* **Exercise details**
The stretch wanted below opens at the line containing "Task: estimate the DFT-HSE06 result for HfTaNbC3" and closes at the line containing "A: The mean". Please return it exactly, with no other lines.

* **Supplied records**
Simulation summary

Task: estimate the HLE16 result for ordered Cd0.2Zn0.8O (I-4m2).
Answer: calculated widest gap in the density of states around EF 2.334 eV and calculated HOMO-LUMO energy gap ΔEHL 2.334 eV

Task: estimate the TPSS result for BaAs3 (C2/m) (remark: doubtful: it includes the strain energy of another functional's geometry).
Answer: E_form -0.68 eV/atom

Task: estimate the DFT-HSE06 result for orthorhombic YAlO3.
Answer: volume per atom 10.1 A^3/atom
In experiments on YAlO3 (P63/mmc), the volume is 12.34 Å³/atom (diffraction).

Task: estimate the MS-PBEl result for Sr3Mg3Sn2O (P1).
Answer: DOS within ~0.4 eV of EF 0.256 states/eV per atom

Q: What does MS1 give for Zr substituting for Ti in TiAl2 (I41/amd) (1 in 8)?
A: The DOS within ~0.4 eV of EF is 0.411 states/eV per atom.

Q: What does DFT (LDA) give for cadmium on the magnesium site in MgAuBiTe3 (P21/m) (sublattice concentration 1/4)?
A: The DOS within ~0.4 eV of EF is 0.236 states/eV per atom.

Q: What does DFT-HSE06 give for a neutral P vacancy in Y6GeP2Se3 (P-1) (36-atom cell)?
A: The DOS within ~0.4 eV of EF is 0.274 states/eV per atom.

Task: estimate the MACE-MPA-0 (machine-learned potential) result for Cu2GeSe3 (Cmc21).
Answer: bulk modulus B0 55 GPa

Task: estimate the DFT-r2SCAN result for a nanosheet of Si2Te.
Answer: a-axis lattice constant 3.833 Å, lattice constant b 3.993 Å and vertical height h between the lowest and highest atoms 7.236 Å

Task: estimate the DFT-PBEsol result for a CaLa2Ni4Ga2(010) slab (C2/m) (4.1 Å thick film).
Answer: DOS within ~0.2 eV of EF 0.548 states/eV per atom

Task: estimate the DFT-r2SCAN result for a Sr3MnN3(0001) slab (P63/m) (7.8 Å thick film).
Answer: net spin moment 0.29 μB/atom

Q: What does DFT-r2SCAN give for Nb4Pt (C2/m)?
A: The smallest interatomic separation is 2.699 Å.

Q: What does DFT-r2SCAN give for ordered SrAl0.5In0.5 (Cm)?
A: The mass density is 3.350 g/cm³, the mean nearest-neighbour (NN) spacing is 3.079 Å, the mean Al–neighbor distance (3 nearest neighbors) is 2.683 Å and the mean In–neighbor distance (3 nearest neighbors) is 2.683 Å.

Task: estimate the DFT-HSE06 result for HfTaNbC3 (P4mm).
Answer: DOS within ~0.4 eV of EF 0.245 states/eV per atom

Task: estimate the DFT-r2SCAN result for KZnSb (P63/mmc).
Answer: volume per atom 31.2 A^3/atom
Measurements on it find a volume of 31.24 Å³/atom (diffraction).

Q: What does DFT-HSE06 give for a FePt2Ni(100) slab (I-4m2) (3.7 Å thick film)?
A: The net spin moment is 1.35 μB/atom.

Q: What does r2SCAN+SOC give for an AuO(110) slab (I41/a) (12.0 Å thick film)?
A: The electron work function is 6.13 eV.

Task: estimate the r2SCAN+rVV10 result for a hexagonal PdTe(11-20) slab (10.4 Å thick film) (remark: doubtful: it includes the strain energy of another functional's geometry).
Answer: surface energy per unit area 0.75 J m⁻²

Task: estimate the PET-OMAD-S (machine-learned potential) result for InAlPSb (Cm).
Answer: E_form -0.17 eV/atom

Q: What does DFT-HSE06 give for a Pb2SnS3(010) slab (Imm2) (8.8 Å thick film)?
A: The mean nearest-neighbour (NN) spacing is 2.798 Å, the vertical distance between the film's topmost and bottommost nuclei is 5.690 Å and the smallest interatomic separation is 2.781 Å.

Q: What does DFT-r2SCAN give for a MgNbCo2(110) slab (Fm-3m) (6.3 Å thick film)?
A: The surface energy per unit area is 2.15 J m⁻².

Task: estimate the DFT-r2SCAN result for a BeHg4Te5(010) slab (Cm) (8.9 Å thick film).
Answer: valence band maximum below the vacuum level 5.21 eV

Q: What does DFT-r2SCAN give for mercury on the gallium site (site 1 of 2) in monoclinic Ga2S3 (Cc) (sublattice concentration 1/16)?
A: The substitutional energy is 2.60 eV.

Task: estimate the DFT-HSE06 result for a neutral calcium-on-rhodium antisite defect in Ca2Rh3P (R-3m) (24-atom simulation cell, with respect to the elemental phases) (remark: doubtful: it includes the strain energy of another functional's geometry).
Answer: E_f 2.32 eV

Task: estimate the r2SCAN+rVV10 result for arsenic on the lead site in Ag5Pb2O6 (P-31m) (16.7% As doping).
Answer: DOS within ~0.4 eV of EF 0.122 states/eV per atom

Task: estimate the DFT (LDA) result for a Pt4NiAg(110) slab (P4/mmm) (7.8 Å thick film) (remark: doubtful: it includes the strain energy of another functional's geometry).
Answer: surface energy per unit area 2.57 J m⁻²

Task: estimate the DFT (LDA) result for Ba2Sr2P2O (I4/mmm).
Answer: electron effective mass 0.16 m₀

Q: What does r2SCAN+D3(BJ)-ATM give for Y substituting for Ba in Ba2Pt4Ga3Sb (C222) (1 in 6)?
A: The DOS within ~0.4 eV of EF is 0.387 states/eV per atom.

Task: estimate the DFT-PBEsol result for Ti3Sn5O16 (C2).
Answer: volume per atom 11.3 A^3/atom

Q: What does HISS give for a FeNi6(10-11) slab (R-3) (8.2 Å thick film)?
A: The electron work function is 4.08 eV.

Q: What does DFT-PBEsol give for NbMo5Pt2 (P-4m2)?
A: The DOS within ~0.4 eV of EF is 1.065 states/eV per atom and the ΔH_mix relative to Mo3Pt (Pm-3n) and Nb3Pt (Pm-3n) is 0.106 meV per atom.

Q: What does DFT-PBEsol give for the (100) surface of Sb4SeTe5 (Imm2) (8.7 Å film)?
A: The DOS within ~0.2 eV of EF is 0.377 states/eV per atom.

...

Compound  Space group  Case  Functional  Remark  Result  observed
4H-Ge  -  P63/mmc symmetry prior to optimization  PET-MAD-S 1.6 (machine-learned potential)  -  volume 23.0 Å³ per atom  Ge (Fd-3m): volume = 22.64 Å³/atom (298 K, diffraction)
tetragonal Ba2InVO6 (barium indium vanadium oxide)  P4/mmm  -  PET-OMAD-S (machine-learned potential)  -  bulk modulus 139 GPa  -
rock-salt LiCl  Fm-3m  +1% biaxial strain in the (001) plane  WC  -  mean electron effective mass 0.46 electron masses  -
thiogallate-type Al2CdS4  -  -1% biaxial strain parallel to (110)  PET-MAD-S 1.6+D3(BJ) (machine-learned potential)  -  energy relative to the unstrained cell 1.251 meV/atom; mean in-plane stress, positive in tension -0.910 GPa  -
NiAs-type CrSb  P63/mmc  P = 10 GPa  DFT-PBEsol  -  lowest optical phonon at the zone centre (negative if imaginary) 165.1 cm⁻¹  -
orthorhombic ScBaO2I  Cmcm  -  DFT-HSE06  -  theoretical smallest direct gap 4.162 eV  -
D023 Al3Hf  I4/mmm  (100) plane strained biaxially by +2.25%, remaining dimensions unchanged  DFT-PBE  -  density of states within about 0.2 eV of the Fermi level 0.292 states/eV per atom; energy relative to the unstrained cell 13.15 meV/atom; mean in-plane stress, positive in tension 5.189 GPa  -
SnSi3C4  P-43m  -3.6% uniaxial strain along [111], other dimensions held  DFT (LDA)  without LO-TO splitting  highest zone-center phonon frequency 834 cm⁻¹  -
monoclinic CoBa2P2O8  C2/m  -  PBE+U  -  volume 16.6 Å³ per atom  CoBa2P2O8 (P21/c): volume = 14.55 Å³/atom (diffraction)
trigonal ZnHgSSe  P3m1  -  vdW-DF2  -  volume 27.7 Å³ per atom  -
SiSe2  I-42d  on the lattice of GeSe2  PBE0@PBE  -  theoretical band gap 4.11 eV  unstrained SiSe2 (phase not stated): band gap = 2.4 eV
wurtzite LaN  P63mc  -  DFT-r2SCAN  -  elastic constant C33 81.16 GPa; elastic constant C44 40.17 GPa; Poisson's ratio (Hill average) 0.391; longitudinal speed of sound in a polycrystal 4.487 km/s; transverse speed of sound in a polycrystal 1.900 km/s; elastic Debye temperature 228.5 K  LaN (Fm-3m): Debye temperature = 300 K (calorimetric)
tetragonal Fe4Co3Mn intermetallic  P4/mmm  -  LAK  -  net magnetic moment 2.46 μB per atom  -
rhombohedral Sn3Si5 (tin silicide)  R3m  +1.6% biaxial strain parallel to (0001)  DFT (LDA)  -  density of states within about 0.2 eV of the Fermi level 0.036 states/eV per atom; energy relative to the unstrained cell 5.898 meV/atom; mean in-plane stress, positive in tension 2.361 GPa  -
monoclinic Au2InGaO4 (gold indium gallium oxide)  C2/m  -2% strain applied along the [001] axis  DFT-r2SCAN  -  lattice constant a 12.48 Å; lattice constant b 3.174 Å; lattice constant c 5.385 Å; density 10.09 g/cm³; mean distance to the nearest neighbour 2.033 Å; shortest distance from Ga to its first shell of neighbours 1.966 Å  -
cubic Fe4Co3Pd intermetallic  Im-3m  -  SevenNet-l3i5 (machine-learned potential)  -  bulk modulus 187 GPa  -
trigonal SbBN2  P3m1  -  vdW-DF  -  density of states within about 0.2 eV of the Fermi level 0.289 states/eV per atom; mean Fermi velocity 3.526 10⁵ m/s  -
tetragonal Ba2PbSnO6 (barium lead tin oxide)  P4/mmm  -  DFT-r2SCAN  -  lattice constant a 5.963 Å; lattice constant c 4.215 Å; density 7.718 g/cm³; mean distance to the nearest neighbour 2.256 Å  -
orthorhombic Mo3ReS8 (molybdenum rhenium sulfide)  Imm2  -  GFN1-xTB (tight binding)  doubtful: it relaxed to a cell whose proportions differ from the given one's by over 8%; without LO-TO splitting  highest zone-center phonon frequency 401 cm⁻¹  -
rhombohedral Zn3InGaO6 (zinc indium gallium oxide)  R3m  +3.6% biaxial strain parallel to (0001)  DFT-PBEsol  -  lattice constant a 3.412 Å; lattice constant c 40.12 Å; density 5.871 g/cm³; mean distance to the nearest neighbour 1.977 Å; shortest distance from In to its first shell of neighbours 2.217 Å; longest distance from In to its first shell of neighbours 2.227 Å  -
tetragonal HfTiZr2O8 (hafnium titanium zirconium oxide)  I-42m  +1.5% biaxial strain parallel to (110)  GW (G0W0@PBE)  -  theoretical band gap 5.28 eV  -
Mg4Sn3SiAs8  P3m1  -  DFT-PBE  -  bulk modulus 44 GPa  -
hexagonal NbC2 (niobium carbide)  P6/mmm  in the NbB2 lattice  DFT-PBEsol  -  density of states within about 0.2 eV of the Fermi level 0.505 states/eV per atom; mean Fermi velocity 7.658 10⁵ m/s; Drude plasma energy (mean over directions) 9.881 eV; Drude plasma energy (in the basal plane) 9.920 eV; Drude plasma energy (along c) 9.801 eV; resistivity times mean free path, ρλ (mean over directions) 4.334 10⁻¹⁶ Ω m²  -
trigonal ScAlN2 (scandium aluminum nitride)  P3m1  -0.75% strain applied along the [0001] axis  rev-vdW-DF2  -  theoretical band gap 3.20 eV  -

---

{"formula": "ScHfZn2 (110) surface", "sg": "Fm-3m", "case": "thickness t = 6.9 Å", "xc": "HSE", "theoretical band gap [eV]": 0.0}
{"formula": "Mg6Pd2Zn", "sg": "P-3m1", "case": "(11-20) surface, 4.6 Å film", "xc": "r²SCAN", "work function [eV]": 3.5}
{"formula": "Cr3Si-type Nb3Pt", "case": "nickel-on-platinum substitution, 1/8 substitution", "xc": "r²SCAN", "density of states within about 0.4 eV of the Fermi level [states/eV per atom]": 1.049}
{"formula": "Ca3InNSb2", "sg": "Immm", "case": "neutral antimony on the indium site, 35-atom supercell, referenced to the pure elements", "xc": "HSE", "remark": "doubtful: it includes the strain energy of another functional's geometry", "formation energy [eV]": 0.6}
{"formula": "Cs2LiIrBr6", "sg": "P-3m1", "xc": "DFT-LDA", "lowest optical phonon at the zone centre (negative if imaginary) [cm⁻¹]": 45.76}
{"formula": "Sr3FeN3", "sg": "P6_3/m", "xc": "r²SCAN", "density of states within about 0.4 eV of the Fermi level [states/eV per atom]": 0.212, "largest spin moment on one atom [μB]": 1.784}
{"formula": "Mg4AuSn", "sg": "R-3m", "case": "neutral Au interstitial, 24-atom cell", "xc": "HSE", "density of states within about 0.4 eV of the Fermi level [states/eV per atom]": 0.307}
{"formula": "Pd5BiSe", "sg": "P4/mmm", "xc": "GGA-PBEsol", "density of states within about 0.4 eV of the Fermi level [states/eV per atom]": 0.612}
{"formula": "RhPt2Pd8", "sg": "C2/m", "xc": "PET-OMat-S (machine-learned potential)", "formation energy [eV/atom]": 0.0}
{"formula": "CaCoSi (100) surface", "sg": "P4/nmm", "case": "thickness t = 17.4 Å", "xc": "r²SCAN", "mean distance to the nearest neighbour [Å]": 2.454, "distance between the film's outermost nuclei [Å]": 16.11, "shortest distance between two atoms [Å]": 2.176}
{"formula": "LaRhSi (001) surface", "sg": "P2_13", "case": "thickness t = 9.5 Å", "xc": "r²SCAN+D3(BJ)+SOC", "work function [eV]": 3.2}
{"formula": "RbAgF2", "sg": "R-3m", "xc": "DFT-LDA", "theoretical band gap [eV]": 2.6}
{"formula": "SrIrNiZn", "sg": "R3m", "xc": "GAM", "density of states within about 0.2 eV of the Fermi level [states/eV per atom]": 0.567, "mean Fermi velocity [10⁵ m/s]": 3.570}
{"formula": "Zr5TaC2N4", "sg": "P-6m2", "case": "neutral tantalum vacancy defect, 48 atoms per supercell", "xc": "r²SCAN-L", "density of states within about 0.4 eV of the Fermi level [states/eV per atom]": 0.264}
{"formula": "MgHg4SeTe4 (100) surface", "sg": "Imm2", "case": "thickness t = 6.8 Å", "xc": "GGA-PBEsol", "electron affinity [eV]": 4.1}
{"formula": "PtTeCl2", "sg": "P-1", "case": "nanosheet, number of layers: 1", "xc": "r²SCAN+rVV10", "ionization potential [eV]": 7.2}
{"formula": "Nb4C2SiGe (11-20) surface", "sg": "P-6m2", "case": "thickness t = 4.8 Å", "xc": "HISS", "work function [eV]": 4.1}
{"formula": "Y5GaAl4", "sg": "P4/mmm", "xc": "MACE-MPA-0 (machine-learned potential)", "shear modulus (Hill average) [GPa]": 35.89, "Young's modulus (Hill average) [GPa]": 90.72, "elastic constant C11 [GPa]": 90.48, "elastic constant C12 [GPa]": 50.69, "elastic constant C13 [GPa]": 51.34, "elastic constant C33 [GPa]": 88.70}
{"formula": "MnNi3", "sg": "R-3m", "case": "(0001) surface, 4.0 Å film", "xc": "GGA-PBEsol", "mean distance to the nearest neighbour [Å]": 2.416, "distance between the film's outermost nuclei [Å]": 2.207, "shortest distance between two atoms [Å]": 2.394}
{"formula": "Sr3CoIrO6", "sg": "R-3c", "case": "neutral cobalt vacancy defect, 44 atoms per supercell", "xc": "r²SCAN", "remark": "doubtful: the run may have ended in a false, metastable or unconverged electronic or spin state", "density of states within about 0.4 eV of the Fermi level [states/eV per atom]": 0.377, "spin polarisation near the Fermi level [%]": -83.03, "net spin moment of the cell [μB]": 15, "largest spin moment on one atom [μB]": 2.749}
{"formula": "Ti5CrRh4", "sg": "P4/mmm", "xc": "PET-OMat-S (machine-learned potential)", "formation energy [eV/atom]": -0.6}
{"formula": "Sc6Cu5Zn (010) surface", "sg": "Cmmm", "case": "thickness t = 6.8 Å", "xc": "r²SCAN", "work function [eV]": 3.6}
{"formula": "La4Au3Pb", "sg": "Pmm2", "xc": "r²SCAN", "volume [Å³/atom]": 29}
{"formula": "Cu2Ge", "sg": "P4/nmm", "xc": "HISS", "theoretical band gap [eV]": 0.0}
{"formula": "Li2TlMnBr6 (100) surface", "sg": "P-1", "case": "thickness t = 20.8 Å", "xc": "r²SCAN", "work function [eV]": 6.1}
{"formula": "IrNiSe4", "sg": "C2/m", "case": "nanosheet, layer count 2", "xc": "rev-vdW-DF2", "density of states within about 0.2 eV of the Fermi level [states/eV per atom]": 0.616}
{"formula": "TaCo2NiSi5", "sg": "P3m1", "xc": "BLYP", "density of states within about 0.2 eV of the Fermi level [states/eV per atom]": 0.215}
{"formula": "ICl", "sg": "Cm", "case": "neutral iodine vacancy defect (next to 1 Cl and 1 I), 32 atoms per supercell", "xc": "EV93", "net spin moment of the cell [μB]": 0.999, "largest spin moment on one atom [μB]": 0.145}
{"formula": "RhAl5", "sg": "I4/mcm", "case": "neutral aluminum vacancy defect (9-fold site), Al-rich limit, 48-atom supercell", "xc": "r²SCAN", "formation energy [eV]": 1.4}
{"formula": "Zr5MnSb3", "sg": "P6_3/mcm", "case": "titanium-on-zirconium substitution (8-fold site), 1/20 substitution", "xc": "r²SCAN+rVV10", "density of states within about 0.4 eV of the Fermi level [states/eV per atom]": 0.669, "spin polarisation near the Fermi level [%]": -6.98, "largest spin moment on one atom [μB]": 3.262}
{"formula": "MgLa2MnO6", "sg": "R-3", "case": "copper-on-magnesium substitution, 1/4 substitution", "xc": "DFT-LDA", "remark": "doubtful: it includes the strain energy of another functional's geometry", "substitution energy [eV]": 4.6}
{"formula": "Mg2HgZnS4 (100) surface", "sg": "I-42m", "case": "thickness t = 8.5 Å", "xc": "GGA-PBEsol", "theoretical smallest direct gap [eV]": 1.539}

* **Answer to the exercise**
Task: estimate the DFT-HSE06 result for HfTaNbC3 (P4mm).
Answer: DOS within ~0.4 eV of EF 0.245 states/eV per atom

Task: estimate the DFT-r2SCAN result for KZnSb (P63/mmc).
Answer: volume per atom 31.2 A^3/atom
Measurements on it find a volume of 31.24 Å³/atom (diffraction).

Q: What does DFT-HSE06 give for a FePt2Ni(100) slab (I-4m2) (3.7 Å thick film)?
A: The net spin moment is 1.35 μB/atom.

Q: What does r2SCAN+SOC give for an AuO(110) slab (I41/a) (12.0 Å thick film)?
A: The electron work function is 6.13 eV.

Task: estimate the r2SCAN+rVV10 result for a hexagonal PdTe(11-20) slab (10.4 Å thick film) (remark: doubtful: it includes the strain energy of another functional's geometry).
Answer: surface energy per unit area 0.75 J m⁻²

Task: estimate the PET-OMAD-S (machine-learned potential) result for InAlPSb (Cm).
Answer: E_form -0.17 eV/atom

Q: What does DFT-HSE06 give for a Pb2SnS3(010) slab (Imm2) (8.8 Å thick film)?
A: The mean nearest-neighbour (NN) spacing is 2.798 Å, the vertical distance between the film's topmost and bottommost nuclei is 5.690 Å and the smallest interatomic separation is 2.781 Å.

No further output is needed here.